1. Contrary to most extensive previous literature, our results suggest that SW1 and SW3 do not statistically enhance during SSWs. The LSB and USB enhancements have been misinterpreted as SW1 and SW3 signatures, respectively. Meanwhile, the enhancements are associated with a decrease in SW2, which could be explained in terms of the energy exchange through the nonlinear interaction.

2. Both enhancements of LSB and M2 depend on the SSW classification with respect to the polar vortex split or displacement. M2 enhancement is stronger during vortex split SSWs than that during the vortex displacement, whereas LSB is the other way around. Overall, M2 is stronger than LSB, except during the vortex-displacement SSW when they are comparable, implicating that LSB might contaminate the existing M2 estimations based on single-site observations.
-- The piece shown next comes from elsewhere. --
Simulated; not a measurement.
{"formula": "Li3TbDy2S6", "space_group": "C2/m", "property": "relaxed structure and formation energy", "method": {"name": "r²SCAN", "program": "our DFT code", "known_error": "On compounds of trivalent lanthanides with 4f in the core in our tests, it missed measured volumes by 1.5% and five formation enthalpies by 0.1 eV per atom on average. Its competing phases and elements may have used any of our builds. Put on one zero, their energies agreed within 0.13 meV per atom in nine of ten, but about one magnetic run in fifty ended in another state."}, "notes": ["A learned potential took the relaxation's first steps, and DFT finished it. No distortion of lower symmetry was looked for, except any that an order of spins or orbitals brings, so the crystal may be unstable against one.", "The hull is built from a list of measured and predicted phases of these elements, in the same method. Most of those were relaxed by a learned potential and then loosely by DFT, which in a few left the potential's cell as it was.", "A label such as Li1 counts that element's sites, in the structure's order.", "The formation energy is relative to bcc Li, hcp Tb (taken without spin, though weak 5d moments would lower that metal by about 20 meV per atom in r²SCAN with 4f frozen), hcp Dy (taken without spin, though weak 5d moments would lower that metal by about 20 meV per atom in r²SCAN with 4f frozen) and orthorhombic S₈.", "Our list of phases has no other structure of this formula, so none was compared.", "Tb and Dy are calculated as trivalent, with their 4f electrons held in the core, so those moments and levels are left out. Their PAW files are pslibrary's, regenerated with an added f projector that was set by agreement with VASP.", "Holding 4f in the core leaves false steps in formation energy from one lanthanide to the next. The energy above the hull mostly cancels these steps. A frozen 4f shell overstates the lanthanides' contraction. In our r²SCAN tests against measured cells, insulators' volumes were typically 2% too large with Pr or Nd and 1 to 2% too small with Dy to Tm, against 0.5% too large with Y, La or Lu.", "The gap in r²SCAN is usually too narrow, but the 4f levels that are left out, above all Pr's and Tb's, can really lie inside a wide gap, and make the real one narrower still."], "structure": {"cell": {"a": 6.773, "b": 11.731, "c": 6.572, "beta": 110.09}, "sites": [["Li", "2a", 0, 0, 0], ["Li", "4g", 0, 0.3326, 0], ["Tb", "2d", 0, 0.5, 0.5], ["Dy", "4h", 0, 0.1666, 0.5], ["S", "4i", 0.2487, 0, 0.75], ["S", "8j", 0.2494, 0.1673, 0.2503]], "relaxed_in": "r²SCAN", "before_relaxation": {"source": "a calculated one from the Alexandria database", "space_group": "C2/m", "cell": {"a": 6.79, "b": 11.761, "c": 6.576, "beta": 110.12}, "sites": [["Li", "2a", 0, 0, 0], ["Li", "4g", 0, 0.3329, 0], ["Tb", "2d", 0, 0.5, 0.5], ["Dy", "4h", 0, 0.1666, 0.5], ["S", "4i", 0.2491, 0, 0.7509], ["S", "8j", 0.2492, 0.1673, 0.2493]]}}, "values": {"formation_energy_eV_per_atom": -2.124, "energy_above_hull_meV_per_atom": 0, "band_gap_eV": 2.31, "gap_is_direct": false, "least_direct_gap_eV": 2.8, "density_g_per_cm3": 4.72, "volume_Å3_per_atom": 20.43, "magnetic_order_without_4f_moments": "none", "dimensions_of_bonding": 3, "is_polar": false, "nearest_neighbours_Å": {"Li–S": 2.72, "Dy–S": 2.73, "Tb–S": 2.74}, "neighbours": {"Li1": "6 S (2 at 2.73 and 4 at 2.74 Å) [LiS₆ octahedron]", "Li2": "6 S (2 at 2.72 and 4 at 2.74 Å) [LiS₆ octahedron]", "Tb": "6 S at 2.74 Å [TbS₆ octahedron]", "Dy": "6 S at 2.73 Å [DyS₆ octahedron]", "S1": "3 Li (1 at 2.73 and 2 at 2.74 Å), 2 Dy at 2.73 Å and 1 Tb at 2.74 Å", "S2": "3 Li (1 at 2.72 and 2 at 2.74 Å), 2 Dy at 2.73 Å and 1 Tb at 2.74 Å"}, "shortest_distances_of_other_pairs_Å": {"Li–Dy": 3.82, "Li–Tb": 3.82, "Li–Li": 3.9, "Dy–Dy": 3.91, "Tb–Dy": 3.91}, "lowest_mixture_of_other_formulas": [{"formula": "LiDyS2", "space_group": "R-3m", "share_of_atoms": 0.667, "formation_energy_eV_per_atom": -2.126, "structure_is_from": "the Materials Project"}, {"formula": "LiTbS2", "space_group": "R-3m", "share_of_atoms": 0.333, "formation_energy_eV_per_atom": -2.118, "structure_is_from": "the Materials Project"}], "energy_above_that_mixture_meV_per_atom": 0}, "notes_on_the_results": {"notes": ["Through its 6 S, each Li shares edges with 6 Li, 2 Tb and 4 Dy, and corners with 2 Tb and 4 Dy. Through its 6 S, Tb shares edges with 6 Li and 6 Dy, and corners with 6 Li. Through its 6 S, Dy shares edges with 6 Li, 3 Tb and 3 Dy, and corners with 6 Li.", "No moments survive from a start with parallel spins.", "The band gap is indirect, from a point near k = (0, 0.22, 0) to the zone-boundary point k = (0, 1, 0). The least direct gap lies at the zone-boundary point k = (0.5, 0.5, −0.5). Here k is in the reciprocal axes of the conventional cell."]}, "run_times": {"relaxation_and_ground_state": ["The learned potential PET-OMat, first guess at the structure, which DFT may not use (12 atoms): 8 s on 4 vCPUs (Intel Xeon).", "Our DFT code, r²SCAN single point, 2 runs (12 atoms): 27 s (180 k-points) and 31 s (36 k-points, spin-polarised) on 4 vCPUs (Intel Xeon).", "Our DFT code, r²SCAN relaxation (12 atoms, 36 k-points, 6 steps): 24 s on 4 vCPUs (Intel Xeon).", "Our DFT code, r²SCAN single point with band energies (12 atoms, 36 k-points, bands at 98 k-points): 4 s on 16 vCPUs (AMD EPYC).", "Our DFT code, r²SCAN single point with band energies, 2 runs (12 atoms, 36 k-points): 19 s (bands at 51 k-points) and 20 s (bands at 34 k-points) on 4 vCPUs (Intel Xeon).", "Together these used 9.7 vCPU-minutes."]}}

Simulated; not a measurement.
{"formula": "YNiBi", "space_group": "F-43m", "property": "Seebeck coefficient against doping and temperature", "of": {"carriers": "electrons"}, "method": {"name": "Boltzmann equation at a constant relaxation time, on HSE06's bands with spin–orbit coupling, as our own script fitted them to its levels and r²SCAN's", "program": "The DFT code and BoltzTraP2 26.3.1", "known_error": "In our tests on 16 doped crystals with gaps under 1 eV in r²SCAN, it missed 66 measured coefficients by 20 μV/K in the median, and nine in ten by under 70."}, "notes": ["BoltzTraP2 interpolated the bands from 194 k-points that symmetry leaves distinct, and misses further points near the edges by about 1 meV.", "Each mass is that of one parabolic band with as many electrons and the same conductivity or Seebeck coefficient. Those are of the electrons alone, and count the undoped crystal's own among them.", "While one sign of carrier conducts, the coefficient depends on how the relaxation time changes with energy, and not on its length. The second set of values has scattering in proportion to the density of states, which in doped crystals missed measurements by more, nearly always falling short, and sometimes had the wrong sign.", "The highest power factor is sought among the dopings of 10¹⁷ to 10²¹ per cm³ that give the coefficient the carriers' own sign, and leave the Fermi level within 0.5 eV of the gap.", "Doping only moves the Fermi level in the static crystal's bands, which is crude at 10²¹ per cm³. Phonon drag and polarons are left out, and whether the crystal can be so doped or so heated isn't calculated.", "The remaining notes are on the crystal's structure and ground state.", "The ground state's two gaps alone don't show whether spin–orbit coupling has inverted the bands.", "Without spin–orbit coupling, the gap in r²SCAN of a compound of Pb, Bi or Po can be far wider than the real one, as it is in PbTe and Bi₂Te₃."], "caution": "Some of these results are doubtful; see the notes after them.", "values": {"net_doping_per_cm3": [1e+18, 1e+19, 1e+20, 1e+21], "seebeck_coefficient_microvolt_per_K": {"300 K": [-129, -368, -193, -47], "600 K": [-9, -99, -246, -90], "900 K": [-20, -46, -206, -123]}, "seebeck_coefficient_with_scattering_by_density_of_states_microvolt_per_K": {"300 K": [250, -232, -169, -34], "600 K": [164, 144, -144, -68], "900 K": [121, 116, 1, -94]}, "conductivity_over_relaxation_time_1e18_per_ohm_m_s": {"300 K": [0.14, 0.5, 5.1, 55], "600 K": [1.7, 1.7, 5.5, 55], "900 K": [4.9, 4.9, 7.2, 55]}, "undoped_seebeck_coefficient_microvolt_per_K": {"300 K": 52, "600 K": 1, "900 K": -17}, "undoped_seebeck_coefficient_with_scattering_by_density_of_states_microvolt_per_K": {"300 K": 284, "600 K": 165, "900 K": 121}, "undoped_conductivity_over_relaxation_time_1e18_per_ohm_m_s": {"300 K": 0.14, "600 K": 1.7, "900 K": 5.0}, "undoped_carriers_of_each_sign_per_cm3": {"300 K": 1e+18, "600 K": 1.3e+19, "900 K": 3.8e+19}, "fermi_level_above_the_conduction_band_bottom_eV": {"300 K": [-0.1, -0.06, 0.02, 0.2], "600 K": [-0.14, -0.12, -0.03, 0.19], "900 K": [-0.17, -0.16, -0.08, 0.18]}, "conductivity_mass_in_electron_masses": {"300 K": [0.58, 0.58, 0.55, 0.51], "600 K": [0.54, 0.54, 0.53, 0.51], "900 K": [0.52, 0.52, 0.52, 0.51]}, "seebeck_mass_in_electron_masses": {"300 K": [2.1, 2.0, 1.9, 1.6], "600 K": [1.8, 1.8, 1.8, 1.6], "900 K": [1.7, 1.7, 1.7, 1.6]}, "highest_power_factor_over_relaxation_time_1e10_W_per_m_K2_s": {"300 K": 20, "600 K": 50, "900 K": 84}, "doping_at_that_power_factor_per_cm3": {"300 K": 2e+20, "600 K": 4e+20, "900 K": 8e+20}, "seebeck_coefficient_at_that_power_factor_microvolt_per_K": {"300 K": -142, "600 K": -143, "900 K": -139}, "gap_of_these_bands_eV": 0.17}, "structure": {"cell": {"a": 6.449}, "sites": [["Y", "4a", 0, 0, 0], ["Ni", "4c", 0.25, 0.25, 0.25], ["Bi", "4b", 0.5, 0.5, 0.5]], "relaxed_in": "r²SCAN", "starting_structure": "a calculated one from the Materials Project"}, "ground_state": {"method": "r²SCAN", "program": "dft", "energy_above_hull_meV_per_atom": 0, "magnetic_order": "none"}, "notes_on_the_results": {"notes": ["The bands are r²SCAN's, corrected by a fit to HSE06's own levels at 58 k-points. Near the edges the fit misses a point that is left out of it by about 2 meV, on average.", "The bands have a gap of 0.17 eV, against a gap of 0.22 eV in r²SCAN with spin–orbit coupling.", "Within 0.3 eV of their bottom, the conduction bands have minima at X (3 valleys). Valleys with a barrier of under 15 meV between them count as one.", "The undoped crystal's own electrons and holes change the coefficient by 10 μV/K or more up to 10¹⁹ per cm³ at 300 K, up to 10²⁰ at 600 K and up to 10²⁰ at 900 K, and the second set's often at heavier doping and lower temperature too. Those values hang on the gap, and on giving electrons and holes the same relaxation time.", "The undoped values hang on the gap, and the coefficient above all on the assumption that electrons and holes have the same relaxation time. At 900 K the two sets disagree even in its sign, so the bands alone don't settle it."]}, "run_times": {"this_property": ["r²SCAN+SOC single point with band energies, 6 runs (3 atoms, 7×7×7 k-mesh): from 10 s (bands at 10 k-points) to 29 s (bands at 83 k-points) on 4 vCPUs (Intel Xeon), summing to 1.8 min.", "Gaussian-process model of a hybrid's correction to the bands, 3 runs: 1 to 3 s each on 4 vCPUs (AMD EPYC), summing to 6 s.", "HSE06+SOC single point with band energies, 2 runs (3 atoms, 5×5×5 k-mesh, light settings): 2.3 min (bands at 20 k-points) and 6.8 min (bands at 28 k-points) on 16 vCPUs (Intel Xeon).", "BoltzTraP2, band interpolation and Boltzmann transport (3 atoms, 10 bands, 194 irreducible k-points): 26 s on 4 vCPUs (AMD EPYC).", "BoltzTraP2, band interpolation and search for valleys (3 atoms, 10 bands, 194 irreducible k-points): 19 s on 4 vCPUs (AMD EPYC).", "Together these used 2.6 vCPU-hours."]}}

3. The seasonal variations of solar tides are in reasonable agreement with existing observational studies: SW2 is the dominant component, which maximizes around September and December followed by two minima; SW1 maximizes in winter, and SW3 maximizes in fall and spring. In October, when SW3 is at its annual maximum and SW2 is at a minimum, their strengths are comparable to each other. These results suggest that the 12.0 h harmonic amplitude from single-radar analyses is dominated by SW2 for most of the seasons except in October.